--- Work required ---
Use the text on UO$_2$ pellets and Li$_2$O to answer these questions.
(a) What was the grain size of the UO$_2$-0.1 wt%Li$_2$O pellets in the H$_2$ atmosphere?
(b) To which phase was the as-received Li$_2$O powder converted after heating in $CO_2$?
(c) About how much residue was left in the H$_2$ after the powder evaporated?

##### Text section #####

The variation of the sintered density and grain size of UO$_2$ as a function of the Li$_2$O amount and sintering atmosphere was observed. Li$_2$O enhanced the grain growth of the UO$_2$ pellet in H$_2$, but rather hindered it in $CO_2$ atmosphere. Grain size of the UO$_2$ and UO$_2$-0.1 wt%Li$_2$O pellets was, respectively, 8 $\mu$m and 100 $\mu$m at 168$0^{\circ}C$ in the H$_2$ atmosphere, and that of each pellet was, respectively, 24 $\mu$m and 17 $\mu$m at the same temperature in the $CO_2$ atmosphere. As-received Li$_2$O powder, which had been composed of Li$_2$O and LiOH, was converted to the Li$_2$CO$_3$ phase after heating to 80$0^{\circ}C$ in $CO_2$. On the other hand, the Li$_2$O and LiOH phases remained unchanged in H$_2$ atmosphere. In the H$_2$, the as-received Li$_2$O powder began to evaporate at about 105$0^{\circ}C$ and then about 20 wt% residue was left at 150$0^{\circ}C$. But, most of the Li elements evaporated at 150$0^{\circ}C$ in the $CO_2$ atmosphere.

##### Data records #####

Relaxed point defects in CoNi7Si8 (P-1)

Each is one defect in a periodic cell, named by the atoms that it adds and removes. Nearby atoms may have rearranged, and its site needn't be the most stable one. Unless it was free, the lattice is the bulk crystal's, which may come from another functional.

As in place of one Ni atom (AsCo4Ni27Si32), relaxed in r2SCAN:
64
Lattice="-4.1197 3.7971 6.6089 8.2423 -7.5958 -0.0011 2.8057 11.3331 6.6082" pbc="T T T"
Ni 0.796 -0.711 0.829
Si 6.442 -4.766 2.496
Ni 3.384 -3.051 2.454
Si 6.84 -1.527 2.482
Ni 4.636 -0.743 2.531
Co -0.764 0.732 2.518
Ni 0.461 3.113 2.511
Si 2.345 -0.998 2.598
Si 2.65 2.354 2.671
Ni 7.113 -3.146 4.091
Si 4.911 -2.349 4.13
Ni 8.366 -0.756 4.142
Si 5.249 0.945 4.114
Si 0.765 1.469 4.11
Co 4.249 3.031 4.122
Si 1.112 4.706 4.131
Ni 3 0.64 4.157
Si 6.754 -1.451 5.605
Ni 3.364 -3.077 5.744
Ni 4.596 -0.686 5.746
Si -1.787 2.791 5.672
Ni 0.512 3.052 5.739
Ni 2.731 4.505 5.736
Si 2.349 -0.937 5.787
Ni -0.738 0.74 5.807
Ni 6.838 0.754 5.803
Si 2.731 2.239 5.755
Si 10.297 2.212 5.766
Si 5.793 2.876 5.777
Ni 8.063 3.054 5.789
Si 6.14 6 5.806
Si 1.712 6.651 5.783
Ni 3.957 6.863 5.79
Ni 2.995 0.662 7.445
Si 5.239 0.901 7.436
Si 0.815 1.518 7.432
Ni 4.215 3.022 7.433
Ni 6.462 4.445 7.447
As -1.162 4.664 7.428
Si 1.304 4.66 7.446
Ni 0.149 6.827 7.426
Ni 7.692 6.786 7.421
Ni 2.336 8.247 7.444
Si 4.58 8.489 7.434
Si 0.149 9.092 7.434
Si 4.564 -2.194 7.451
Si 8.727 4.632 7.45
Si 4.228 5.27 7.457
Si 5.813 2.869 9.08
Co 2.72 4.514 9.133
Si 6.182 6.022 9.094
Si 1.694 6.617 9.104
Ni 3.951 6.87 9.063
Ni -1.403 8.355 9.069
Si 2.048 9.84 9.083
Ni -0.17 10.652 9.097
Ni 6.451 4.439 10.736
Si 4.233 5.304 10.722
Co 7.678 6.762 10.726
Ni 2.329 8.244 10.727
Si 4.57 8.404 10.739
Si 0.141 9.068 10.735
Si 0.459 12.246 10.723
Ni 3.54 10.558 10.786

As in place of one Si atom (AsCo4Ni28Si31), relaxed in r2SCAN:
64
Lattice="-4.1197 3.7971 6.6089 8.2423 -7.5958 -0.0011 2.8057 11.3331 6.6082" pbc="T T T"
Si 6.462 -4.765 2.495
Ni 3.37 -3.045 2.466
As 6.829 -1.501 2.475
Si 2.341 -0.915 2.482
Ni 4.584 -0.709 2.496
Co -0.758 0.751 2.475
Si 2.723 2.269 2.501
Ni 0.479 3.093 2.48
Ni 7.114 -3.132 4.139
Ni 2.99 0.672 4.121
Si 5.249 0.941 4.119
Si 0.749 1.506 4.111
Co 4.233 3.02 4.14
Si 1.133 4.669 4.137
Si 4.858 -2.33 4.158
Ni 8.37 -0.771 4.172
Si 2.699 2.253 5.744
Ni 3.363 -3.056 5.799
Si 6.807 -1.554 5.803
Si 2.36 -0.918 5.784
Ni 4.614 -0.704 5.763
Ni -0.757 0.739 5.779
Ni 6.839 0.716 5.789
Si 10.293 2.223 5.763
Si -1.79 2.887 5.771
Si 5.81 2.86 5.762
Ni 0.473 3.087 5.787
Ni 8.063 3.058 5.781
Ni 2.715 4.517 5.794
Si 6.156 6.013 5.784
Si 1.714 6.65 5.793
Ni 3.959 6.864 5.771
Ni 2.982 0.661 7.416
Si 5.243 0.88 7.427
Si 0.74 1.509 7.407
Ni 4.248 3.031 7.405
Ni 6.463 4.456 7.445
Si 1.124 4.702 7.444
Ni 0.1 6.831 7.423
Ni 7.687 6.79 7.43
Ni 2.326 8.246 7.443
Si 4.576 8.455 7.431
Si 0.128 9.093 7.433
Ni 3.566 10.588 7.435
Ni -1.128 4.48 7.452
Si 8.72 4.646 7.454
Si -3.353 5.314 7.457
Si 4.239 5.297 7.451
Si 5.83 2.855 9.089
Co 2.696 4.548 9.078
Si 6.182 6.033 9.108
Si 1.674 6.633 9.103
Ni 3.943 6.867 9.088
Ni -1.406 8.318 9.074
Si 2.04 9.85 9.087
Ni -0.169 10.652 9.107
Ni 6.458 4.445 10.735
Si 4.218 5.286 10.723
Co 7.696 6.778 10.739
Ni 2.336 8.249 10.725
Si 4.587 8.445 10.741
Si 0.122 9.049 10.743
Si 0.477 12.285 10.72
Ni 3.568 10.582 10.754

P in place of one Co atom (Co3Ni28PSi32), relaxed in r2SCAN:
64
Lattice="-4.1197 3.7971 6.6089 8.2423 -7.5958 -0.0011 2.8057 11.3331 6.6082" pbc="T T T"
Si 6.252 -4.461 2.494
Ni 3.376 -3.051 2.47
Si 6.813 -1.506 2.482
Si 2.313 -0.941 2.473
Ni 4.591 -0.716 2.494
Si 2.674 2.243 2.496
Ni 0.396 2.95 2.477
Ni 7.128 -3.113 4.134
Si 4.898 -2.294 4.144
Ni 8.348 -0.788 4.144
Ni 3.004 0.649 4.115
Si 5.269 0.928 4.106
Co 4.229 3.014 4.102
Si 1.129 4.658 4.11
Si 0.829 1.458 4.221
Si -1.71 2.866 5.741
Ni 3.942 6.834 5.748
Ni 3.392 -3.073 5.792
Si 6.851 -1.54 5.794
Si 2.428 -0.943 5.808
Ni 4.644 -0.687 5.767
Ni -0.728 0.722 5.783
Ni 6.834 0.724 5.81
Si 10.243 2.201 5.775
Si 2.748 2.261 5.758
Si 5.775 2.853 5.761
Ni 8.041 3.029 5.796
Ni 0.513 3.102 5.781
Ni 2.716 4.52 5.771
Si 6.117 5.99 5.768
Si 1.688 6.64 5.793
Si 8.617 4.714 7.296
Si -3.279 5.268 7.343
Ni 7.64 6.816 7.347
Ni 3.631 10.517 7.311
Ni 2.993 0.677 7.435
Si 0.784 1.54 7.424
Ni 4.223 3.015 7.44
Ni 0.102 6.824 7.448
Ni 2.337 8.244 7.448
Si 4.606 8.413 7.412
Si 5.235 0.873 7.451
Ni 6.416 4.44 7.464
Ni -1.113 4.454 7.459
Si 1.151 4.683 7.456
Si 4.209 5.283 7.458
Si 0.143 9.09 7.466
Si 5.817 2.819 9.091
Co 2.708 4.522 9.083
Si 6.184 6.04 9.111
Si 1.693 6.613 9.099
Ni 3.948 6.871 9.084
Ni -1.413 8.297 9.072
Si 2.184 9.9 9.084
Ni -0.149 10.657 9.098
P 1.748 12.267 9.081
Ni 6.414 4.432 10.719
Si 4.188 5.273 10.714
Ni 2.343 8.245 10.718
Si 0.133 9.048 10.702
Co 7.651 6.807 10.819
Si 4.612 8.406 10.758
Ni 3.634 10.511 10.852
Si 0.378 12.343 10.868

P in place of one Ni atom (Co4Ni27PSi32), relaxed in r2SCAN:
64
Lattice="-4.1197 3.7971 6.6089 8.2423 -7.5958 -0.0011 2.8057 11.3331 6.6082" pbc="T T T"
Si 6.524 -4.799 2.392
Ni 3.358 -3.055 2.439
Si 6.749 -1.457 2.371
Ni 4.568 -0.668 2.43
Ni 0.56 3.04 2.371
Si 2.324 -0.904 2.466
Co -0.735 0.744 2.475
Si 2.765 2.244 2.483
Co 5.062 -4.445 4.134
P 6.798 -2.903 4.111
Si 4.58 -2.152 4.135
Ni 8.358 -0.78 4.139
Ni 2.998 0.666 4.133
Si 5.247 0.93 4.115
Si 0.769 1.545 4.11
Co 4.226 3.005 4.137
Si 1.023 4.546 4.133
Si 10.307 2.226 5.749
Si 1.704 6.629 5.74
Ni 3.951 6.853 5.746
Ni 3.361 -3.065 5.82
Si 2.339 -0.918 5.796
Ni 4.582 -0.666 5.839
Ni -0.718 0.73 5.795
Ni 6.84 0.738 5.762
Si 2.744 2.235 5.779
Si 5.797 2.87 5.772
Ni 8.066 3.054 5.784
Ni 2.71 4.505 5.767
Si 6.149 6 5.781
Si 6.744 -1.496 5.888
Si -1.713 2.827 5.872
Ni 0.562 3.031 5.885
Ni 3.013 0.655 7.434
Si 5.262 0.917 7.443
Ni -1.089 4.463 7.442
Si 1.174 4.705 7.442
Si -3.303 5.255 7.427
Si 4.221 5.292 7.449
Ni 0.129 6.823 7.39
Ni 7.674 6.763 7.432
Ni 2.31 8.234 7.428
Si 4.56 8.418 7.417
Si 0.117 9.089 7.44
Ni 3.551 10.558 7.425
Si 0.828 1.466 7.463
Ni 4.252 3.03 7.463
Ni 6.447 4.448 7.461
Si 8.705 4.611 7.464
Si 5.812 2.839 9.13
Co 2.709 4.545 9.116
Si 6.208 6.038 9.124
Si 1.676 6.628 9.104
Ni 3.951 6.863 9.087
Ni -1.413 8.307 9.095
Si 2.037 9.837 9.093
Ni -0.179 10.643 9.129
Ni 6.5 4.467 10.737
Si 4.258 5.285 10.72
Ni 2.335 8.239 10.727
Si 4.581 8.444 10.742
Si 0.129 9.03 10.742
Si 0.521 12.309 10.724
Ni 3.576 10.595 10.752

P in place of one Si atom (Co4Ni28PSi31), relaxed in r2SCAN:
64
Lattice="-4.1197 3.7971 6.6089 8.2423 -7.5958 -0.0011 2.8057 11.3331 6.6082" pbc="T T T"
Si 6.448 -4.723 2.472
Ni 3.372 -3.05 2.476
Si 6.813 -1.514 2.473
Si 2.351 -0.915 2.482
Ni 4.603 -0.718 2.489
Co -0.808 0.757 2.543
Si 2.723 2.267 2.5
Ni 0.467 3.092 2.488
Ni 7.106 -3.127 4.111
Si 4.907 -2.325 4.13
Ni 8.346 -0.777 4.142
Ni 2.999 0.668 4.128
Si 5.264 0.913 4.114
Si 0.786 1.508 4.11
Co 4.233 3.005 4.138
Si 1.118 4.688 4.129
Ni -0.792 0.75 5.725
Ni 3.376 -3.056 5.77
Si 6.809 -1.558 5.786
Si 2.366 -0.925 5.781
Ni 4.615 -0.715 5.78
Ni 6.832 0.708 5.801
Si 10.267 2.227 5.774
Si 2.703 2.255 5.759
Si 5.797 2.848 5.77
Si -1.79 2.915 5.788
Ni 0.467 3.082 5.77
Ni 8.056 3.05 5.778
Ni 2.707 4.516 5.784
Si 6.153 6.004 5.777
Si 1.699 6.65 5.785
Ni 3.957 6.873 5.754
Ni 2.976 0.68 7.433
Si 5.228 0.886 7.436
Si 0.759 1.516 7.413
Ni 4.221 3.022 7.429
Ni 6.461 4.451 7.437
Si 8.729 4.642 7.439
Si 1.132 4.678 7.446
Si 4.227 5.288 7.444
Ni 0.099 6.824 7.425
Ni 7.677 6.794 7.409
Ni 2.321 8.243 7.444
Si 4.58 8.451 7.441
Si 0.12 9.094 7.444
Ni 3.555 10.591 7.443
Ni -1.128 4.486 7.451
Si -3.377 5.307 7.475
Si 5.81 2.859 9.085
Co 2.702 4.518 9.071
Si 6.167 6.035 9.089
Si 1.675 6.606 9.1
Ni 3.94 6.859 9.085
Ni -1.413 8.319 9.076
Si 2.041 9.843 9.093
Ni -0.172 10.665 9.125
Ni 6.478 4.456 10.735
Si 4.203 5.271 10.717
Co 7.707 6.749 10.743
Ni 2.332 8.233 10.722
Si 4.579 8.444 10.737
Si 0.121 9.026 10.742
P 0.44 12.311 10.719
Ni 3.567 10.579 10.755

#####

--- Response below ---
(a) 100 $\mu$m
(b) The Li$_2$CO$_3$ phase
(c) About 20 wt%